# Last 3 problems on Rotational Dynamics

1. Nov 8, 2007

### chavic

[SOLVED] Last 3 problems on Rotational Dynamics

OK, I've done problems 1-3, but I'm having a real hard time with 4-6. Any help you guys could give me would be greatly appreciated!

4. The problem statement, all variables and given/known data
A block of mass m1 = 2.45 kg and a block of mass m2 = 5.55 kg are connected by a massless string over a pulley in the shape of a solid disk having radius R = 0.250 m and mass M = 10.0 kg. These blocks are allowed to move on a fixed block-wedge of angle θ = 30.0°. The coefficient of kinetic friction is 0.360 for both blocks. Draw free-body diagrams of both blocks and of the pulley.

(a) Determine the acceleration of the two blocks.
(b) Determine the tensions in the string on both sides of the pulley.
Left:
Right:

4. Relevant equations
$$\sum$$$$\tau$$=RFsin$$\theta$$

net $$\tau$$=I$$\alpha$$

I=.5MR$$^{2}$$

$$\alpha$$= a/R

4. The attempt at a solution

I drew a Free Body Diagram and used the given information to find that:

• m$$_{1}$$=2.45 kg
m$$_{2}$$=5.55 kg
$$\mu$$=.36
R=.25 m
M=10 kg
$$\theta$$=30
n$$_{1}$$=24.01 N
n$$_{2}$$=47.1031
Force of Friction on M1=8.6436 N
Force of Friction on M2=16.9571 N
M1gsin$$\theta$$=27.195

• So some of forces acting on pulley is 1.5943 N to the right

• So $$\sum$$$$\tau$$=RFsin$$\theta$$

=.398575

• Plug this into net $$\tau$$=I$$\alpha$$
(I=.5MR$$^{2}$$)
(I=.3125)

.398575=.3125$$\alpha$$
1.27544=$$\alpha$$

• Plug this into $$\alpha$$= a/R
1.27544=a/.25
.31886=a

This is wrong and I tried several different times, went over my work and I can't find what I did wrong.

----------------------------------------------------------------------------------------​

5. The problem statement, all variables and given/known data
Two blocks, as shown below, are connected by a string of negligible mass passing over a pulley of radius 0.320 m and moment of inertia I. The block on the frictionless incline is moving up with a constant acceleration of 1.20 m/s2.

(a) Determine the tensions in the two parts of the string.
T1:
T2:
(b) Find the moment of inertia of the pulley.

5. Relevant equations
?

5. The attempt at a solution

----------------------------------------------------------------------------------------​

6. The problem statement, all variables and given/known data
The reel shown below has radius R and moment of inertia I. One end of the block of mass m is connected to a spring of force constant k, and the other end is fastened to a cord wrapped around the reel.
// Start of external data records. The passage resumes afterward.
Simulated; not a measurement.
{"formula": "WMo2Te2Se4", "space_group": "P3m1", "property": "piezoelectric response", "method": {"name": "r²SCAN+rVV10, from the Berry phases and stresses of strained cells, the Born charges and the vibrations at Γ, at 0 K, with the response to a field in r²SCAN", "program": "dft", "known_error": "In our tests of r²SCAN on three crystals like wurtzite, d₃₃ was 2 to 20% from the measured one, and a soft crystal's coefficients, or those whose electrons' and atoms' parts largely cancel, can be much further off."}, "notes": ["The coefficients are the independent ones of one domain, in Voigt's notation, with x along a and y in the plane of a and b. e is for a held strain, and d for a free crystal. Both change sign in the inverted crystal.", "The values leave out spin–orbit coupling.", "The remaining notes are on the crystal's structure and ground state.", "Without spin–orbit coupling, a narrow gap in r²SCAN+rVV10 of a compound of Sb, Te, Hg or Tl can be too wide as well as too narrow."], "caution": "Some of these results are doubtful; see the notes after them.", "structure": {"cell": {"a": 3.375, "c": 20.889}, "sites": [["W", "1a", 0, 0, 0], ["Mo", "1a", 0, 0, 0.3604], ["Mo", "1b", "1/3", "2/3", 0.689], ["Te", "1b", "1/3", "2/3", 0.2714], ["Te", "1b", "1/3", "2/3", 0.4494], ["Se", "1a", 0, 0, 0.6107], ["Se", "1a", 0, 0, 0.7673], ["Se", "1b", "1/3", "2/3", 0.0785], ["Se", "1b", "1/3", "2/3", 0.9215]], "relaxed_in": "r²SCAN+rVV10", "starting_structure": "a calculated one from the Alexandria database"}, "values": {"largest_longitudinal_e_C_per_m2": null, "largest_longitudinal_d_pC_per_N": null, "largest_shear_d_pC_per_N": null, "size_of_hydrostatic_d_pC_per_N": null, "largest_longitudinal_g_mV_m_per_N": null, "largest_thickness_coupling_k2_percent": null, "largest_shear_thickness_coupling_k2_percent": null, "largest_clamped_film_e31f_C_per_m2": null, "largest_harvesting_figure_GPa": null, "e_C_per_m2": null, "d_pC_per_N": null}, "ground_state": {"method": "r²SCAN+rVV10", "program": "dft", "energy_above_hull_meV_per_atom": 39, "magnetic_order": "none"}, "notes_on_the_results": {"notes": ["Those differ slightly, which adds to the error of any difference between the runs, and can by itself fail a check.", "No reliable coefficients were found. With the atoms free, the lowest eigenvalue of the elastic constants, which counts a shear's constant twice, is −243.9 GPa, and still −13.7 GPa with the vibrations and strains stiffened by their likely error, so in this method the structure is mechanically unstable. The lowest eigenvalue belongs to the strain ε₄, with x along a and y in the plane of a and b. What the strained cells gave in r²SCAN+rVV10 follows. Those numbers are for a cell that is held in this shape, and don't count as results. Elastic constants, with the atoms free and no field: C₁₁ = 167, C₁₂ = 37.3, C₁₃ = 8.8, C₃₃ = 41.5, C₄₄ = −122 and C₁₄ = 1.1 GPa. Piezoelectric stress coefficients, with x along a and y in the plane of a and b: e₁₅ = −0.05, e₂₂ = −0.17, e₃₁ = 0.00 and e₃₃ = 0.00 C/m².", "The lowest vibration at Γ, at 4 cm⁻¹, is too near zero to tell whether the crystal would distort."]}, "run_times": {"this_property": ["r²SCAN+rVV10 finite-difference Γ-point phonons with their ground state (9 atoms, 242 k-points): 2.7 min on 16 vCPUs (Intel Xeon).", "r²SCAN DFPT permittivity and Born charges with their ground state (9 atoms, 242 k-points, further k-points of its own for the field's response): 69 s on 16 vCPUs (Intel Xeon).", "r²SCAN+rVV10 single point with Berry-phase polarisation, 4 runs (9 atoms, 588 k-points): 21 to 37 s each on 16 vCPUs (Intel Xeon), summing to 1.8 min.", "r²SCAN+rVV10 single point with Berry-phase polarisation (9 atoms, 588 k-points): 2.3 min on 16 vCPUs (Intel Xeon).", "Together these used 2.1 vCPU-hours."]}}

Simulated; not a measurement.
{"formula": "Au2SnAs", "space_group": "R-3m", "property": "electric field gradients and quadrupole couplings", "method": {"name": "r²SCAN", "program": "dft", "known_error": "In our tests on 74 crystals, 83 quadrupole couplings of various elements lay typically 10% from the measured ones, and within 25% four times in five, though small ones can be far off."}, "notes": ["The gradients are for atoms at rest. Vzz is the tensor's principal value of largest size. A coupling is the size of eQVzz/h, for the isotope's tabulated quadrupole moment Q (Stone, IAEA, INDC(NDS)-0833, 2021). The gradients are calculated with harder PAW data than usual, which can change the gradients at elements other than Au by about a tenth.", "Spin–orbit coupling is left out, which can move the gradients at and beside Au and Sn. In our tests it moved some heavy elements' by next to nothing, and Bi's in Bi₂Se₃ by over half."], "caution": "Some of these results are doubtful; see the notes after them.", "structure": {"cell": {"a": 3.924, "c": 19.065}, "sites": [["Au", "6c", 0, 0, 0.2432], ["Sn", "3a", 0, 0, 0], ["As", "3b", 0, 0, 0.5]], "relaxed_in": "r²SCAN", "starting_structure": "a calculated one from the Alexandria database"}, "values": {"sites": {"Sn": {"Vzz_1e21_V_per_m2": -0.34, "asymmetry": 0.0}, "As": {"Vzz_1e21_V_per_m2": -0.01}}}, "ground_state": {"method": "r²SCAN", "program": "dft", "energy_above_hull_meV_per_atom": 112, "magnetic_order": "none"}, "notes_on_the_results": {"notes": ["At Au, a coarser mesh of k-points changes the gradient by 21%.", "By Löwdin's projections, Au's d orbitals hold 9.58 electrons, and dxy + dx²−y² − (dxz + dyz)/2 − dz² is 0.00, with z along the axis of Vzz. These counts move charge from anions to cations, so they compare only between sites with like neighbours, and to about 0.03 electron. A positive imbalance makes Vzz more positive, but uneven p orbitals, which aren't counted, often outweigh it.", "At Sn and As, a coarser mesh of k-points may change the gradient by up to a quarter, or by 0.04 × 10²¹ V/m² where it is small.", "At As the asymmetry comes out as 0.00, and 75As's coupling and highest NQR line as 0.106 and 0.053 MHz. Only Vzz is given as a value, and it shows only that the gradient is near zero, since in a metal so small a one may be mostly the k-mesh's noise."]}, "run_times": {"this_property": ["r²SCAN single point with electric field gradients, 2 runs (4 atoms, 800 eV cutoff): 27 s (5,324 k-points) and 54 s (13,500 k-points) on 16 vCPUs (Intel Xeon).", "r²SCAN single point (4 atoms, 2,916 k-points): 39 s on 4 vCPUs (Intel Xeon).", "Together these used 24 vCPU-minutes."]}}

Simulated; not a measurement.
{"formula": "Fe3Pd4", "space_group": "C2/m", "property": "magnetic moments under pressure", "method": {"name": "r²SCAN, from cells of slightly less and more volume with the shape and atoms relaxed, at 0 K", "program": "dft", "known_error": "In our tests of r²SCAN on three strongly magnetic metals, the net moment's fall with pressure was within 12% of the measured one in two of them, but three times too small in YFe₂, and in 29 crystals whose d ln m/d ln V was 1 or more, another meta-GGA found no magnetic order in half, and typically differed by a factor of two in the rest."}, "notes": ["The remaining notes are on the crystal's structure and ground state.", "r²SCAN puts the magnetic metals Cr, Fe and Co too low in energy beside many of their compounds, so one that has been made can seem unstable, most of all where that element is among its competing phases.", "r²SCAN can give a metal moments that are too large, or that the real one lacks, and can choose the wrong order."], "structure": {"cell": {"a": 8.71, "b": 3.814, "c": 5.893, "beta": 94.54}, "sites": [["Fe", "2a", 0, 0, 0], ["Fe", "4i", 0.2748, 0, 0.857], ["Pd", "4i", 0.1456, 0, 0.4151], ["Pd", "4i", 0.4346, 0, 0.2645]], "relaxed_in": "r²SCAN", "starting_structure": "a calculated one from the Alexandria database"}, "values": {"log_moment_slope_with_log_volume": 0.3, "hydrostatic_bulk_modulus_GPa": 174}, "ground_state": {"method": "r²SCAN", "program": "dft", "energy_above_hull_meV_per_atom": 34, "magnetic_order": "ferromagnetic"}, "notes_on_the_results": {"notes": ["With 2% less and more volume (steps of 0.02 in ln V), and the shape and atoms relaxed, in the same magnetic order, the pressure changes by +3.66 and −3.29 GPa, which is a bulk modulus of 174 GPa. Each 1% of volume changes a by 0.38%, b by 0.28% and c by 0.34%, and the angles too.", "The integral of the spin density's size, which is 1.66 μB per atom, changes by −0.60% when squeezed and by +0.60% when stretched, so d ln m/d ln V is 0.30. The net moment changes by −0.052 and +0.055 μB per formula unit."]}, "run_times": {"this_property": ["r²SCAN relaxation in a fixed cell, 7 runs (7 atoms, 960 k-points, spin-polarised): from 26 s (2 steps) to 47 s (3 steps) on 16 vCPUs (AMD EPYC), summing to 4.2 min."]}}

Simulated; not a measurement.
{"formula": "TiTa5W2", "space_group": "I4/mmm", "property": "plasma frequency and Fermi velocity", "method": {"name": "r²SCAN", "program": "The DFT code and BoltzTraP2 26.3.1", "known_error": "In our tests on 28 metals, its plasma frequencies missed the measured ones by 13% in the median and were mostly too high, most of all in the magnets Fe and FeSn, at 1.7 and 2.6 times the measured."}, "notes": ["BoltzTraP2 interpolated the bands from 851 irreducible k-points. The sums over the Fermi surface are at 300 K, without spin–orbit coupling. The plasma frequency is Drude's, unscreened. All electrons are taken to have one mean free path λ, which isn't calculated. Correlations that make electrons heavier are left out."], "caution": "The crystal's structure or ground state is in some doubt; see the notes after the results.", "structure": {"cell": {"a": 4.586, "c": 13.183}, "sites": [["Ti", "2a", 0, 0, 0], ["Ta", "2b", 0, 0, 0.5], ["Ta", "8g", 0, 0.5, 0.1304], ["W", "4e", 0, 0, 0.249]], "relaxed_in": "r²SCAN", "starting_structure": "a calculated one from the Alexandria database"}, "values": {"plasma_frequency_eV": 5.9, "rms_fermi_velocity_1e5_m_per_s": 4.38, "resistivity_times_mean_free_path_1e-16_ohm_m2": 6.64, "lowest_plasma_frequency_eV": 4.73, "highest_plasma_frequency_eV": 6.41, "resistivity_times_mean_free_path_along_best_axis_1e-16_ohm_m2": 5.65, "resistivity_times_mean_free_path_along_worst_axis_1e-16_ohm_m2": 10.2}, "ground_state": {"method": "r²SCAN", "program": "dft", "energy_above_hull_meV_per_atom": 38, "magnetic_order": "none", "kind_of_order_is_decided_in_this_method": false}, "notes_on_the_results": {"notes": ["The plasma frequency is 6.41 eV in the ab plane and 4.73 along c, with a root mean square of 5.90. On their own k-mesh, these sums have 1.20 states per eV and atom at the Fermi level.", "The resistivity times λ is 5.65 × 10⁻¹⁶ Ω m² in the ab plane and 10.2 along c, with a harmonic mean of 6.64.", "The remaining notes are on the crystal's structure and ground state.", "The magnetic order is undecided, since the lowest states are too close to rank with confidence."]}, "run_times": {"this_property": ["r²SCAN single point with band energies, 2 runs (8 atoms, 288 k-points): 14 s (bands at 60 k-points) and 16 s (bands at 153 k-points) on 4 vCPUs (AMD EPYC).", "r²SCAN single point with band energies, 5 runs (8 atoms, 288 k-points): from 10 s (bands at 338 k-points) to 17 s (bands at 851 k-points) on 16 vCPUs (AMD EPYC), summing to 61 s.", "BoltzTraP2, band interpolation and Boltzmann transport, 4 runs (8 atoms, 10 bands): from 8 s (60 irreducible k-points) to 12 s (851 irreducible k-points) on 4 vCPUs (AMD EPYC), summing to 40 s.", "Together these used 21 vCPU-minutes."]}}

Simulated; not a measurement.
{"formula": "Tc", "space_group": "P6_3/mmc", "property": "the elastic constants, and the bulk, shear and Young's moduli", "method": {"name": "small strains, starting from the crystal as relaxed in revTPSS", "program": "VASP 6.6.1", "run_in": "revTPSS", "as_run": ["VASP strained the relaxed crystal, in revTPSS."], "in_general": "The cell is strained slightly along each independent direction, its atoms are relaxed, and the elastic constants are read from the stresses, in the ground state's own method and magnetic order. The moduli are Hill's means for a dense polycrystal at 0 K. They say how a perfect crystal gives at first, and nothing of when it yields or breaks. Our DFT code, VASP or ABINIT gives the forces and stresses, and our own scripts fit the constants to them. Outside our DFT code they also relax the atoms, and they correct VASP's stress for its cutoff."}, "notes": ["VASP strained the relaxed crystal, in revTPSS."], "values": {"bulk_modulus_in_GPa": 327, "shear_modulus_in_GPa": 150, "Young's_modulus_in_GPa": 389}, "structure": {"cell": {"a": 2.726, "c": 4.373}, "sites": [["Tc", "2c", "1/3", "2/3", 0.25]], "relaxed_in": "revTPSS", "starting_structure": "a measured one from the Crystallography Open Database"}, "notes_on_the_results": {"notes": ["Elastic constants in GPa (atoms relaxed under strains of about 2%, x along a and y in the plane of a and b): C₁₁ = 533, C₁₂ = 254, C₁₃ = 193, C₃₃ = 597, C₄₄ = 138.", "A polycrystal, by Hill's mean: bulk modulus 327 GPa, shear modulus 150 GPa, Young's modulus 389 GPa, Poisson's ratio 0.30."]}, "run_times": {"this_calculation": ["The learned potential PET-OMat, finite-difference Hessian to precondition DFT's relaxation, 4 runs (2 atoms): 1 to 11 s each on 4 vCPUs (AMD EPYC), summing to 24 s.", "VASP, revTPSS relaxation in a fixed cell for the elastic constants, 2 runs (2 atoms, 17,100 k-points, 1 step): 55 to 72 s each on 16 vCPUs.", "VASP, revTPSS relaxation in a fixed cell for the elastic constants, 2 runs (2 atoms, 17,100 k-points): 18 min (8 steps) and 31 min (10 steps) on 32 vCPUs (AMD EPYC).", "Together these used 26 vCPU-hours."]}}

The reel axle and the incline are frictionless. The reel is wound counterclockwise so that the spring stretches a distance d from its unstretched position and is then released from rest.

a) Find the angular speed of the reel when the spring is again unstretched. (Answer using theta for θ, g for the acceleration due to gravity, and R, I, m, k, and d, as necessary.)

(b) Evaluate the angular speed numerically at this point if I = 1.20 kg·m2, R = 0.300 m, k = 50.0 N/m, m = 0.500 kg, d = 0.200 m, and θ = 37.0°.

6. Relevant equations

?

6. The attempt at a solution

2. Nov 8, 2007

### hage567

I noted a couple of things:

You seem to have the right idea, but since you haven't really shown the equations you used to sum up the forces it isn't easy to see where you went wrong.

You should have 5 equations relating all of the variables. Can you show them? For example, for M1:

$$N_1 - m_1g = 0$$

$$T_1 - f_f = m_1a$$

Do the same thing for M2, leaving everything in terms of the variables for now.

The next thing to do is sum up the torques on the pulley, which you do according to your equations $$\Sigma \tau = RFsin\theta = I \alpha$$ (remember that the forces are acting tangentially on the pulley).

Once you've done this, you'll be able to find for a by solving the system of equations.

3. Nov 8, 2007

### hage567

For #5, You take the same approach as #4. This one is probably a bit easier than #4, since there is no friction involved. So sum up the forces using Newton's second law for each mass. You can then find the tensions because you have been given the acceleration of the system. To find I, sum up the torques and use the information from part (a).

For #6, you can do the same approach again.

Just be sure to draw careful diagrams, and label everything. This will help keep track of things.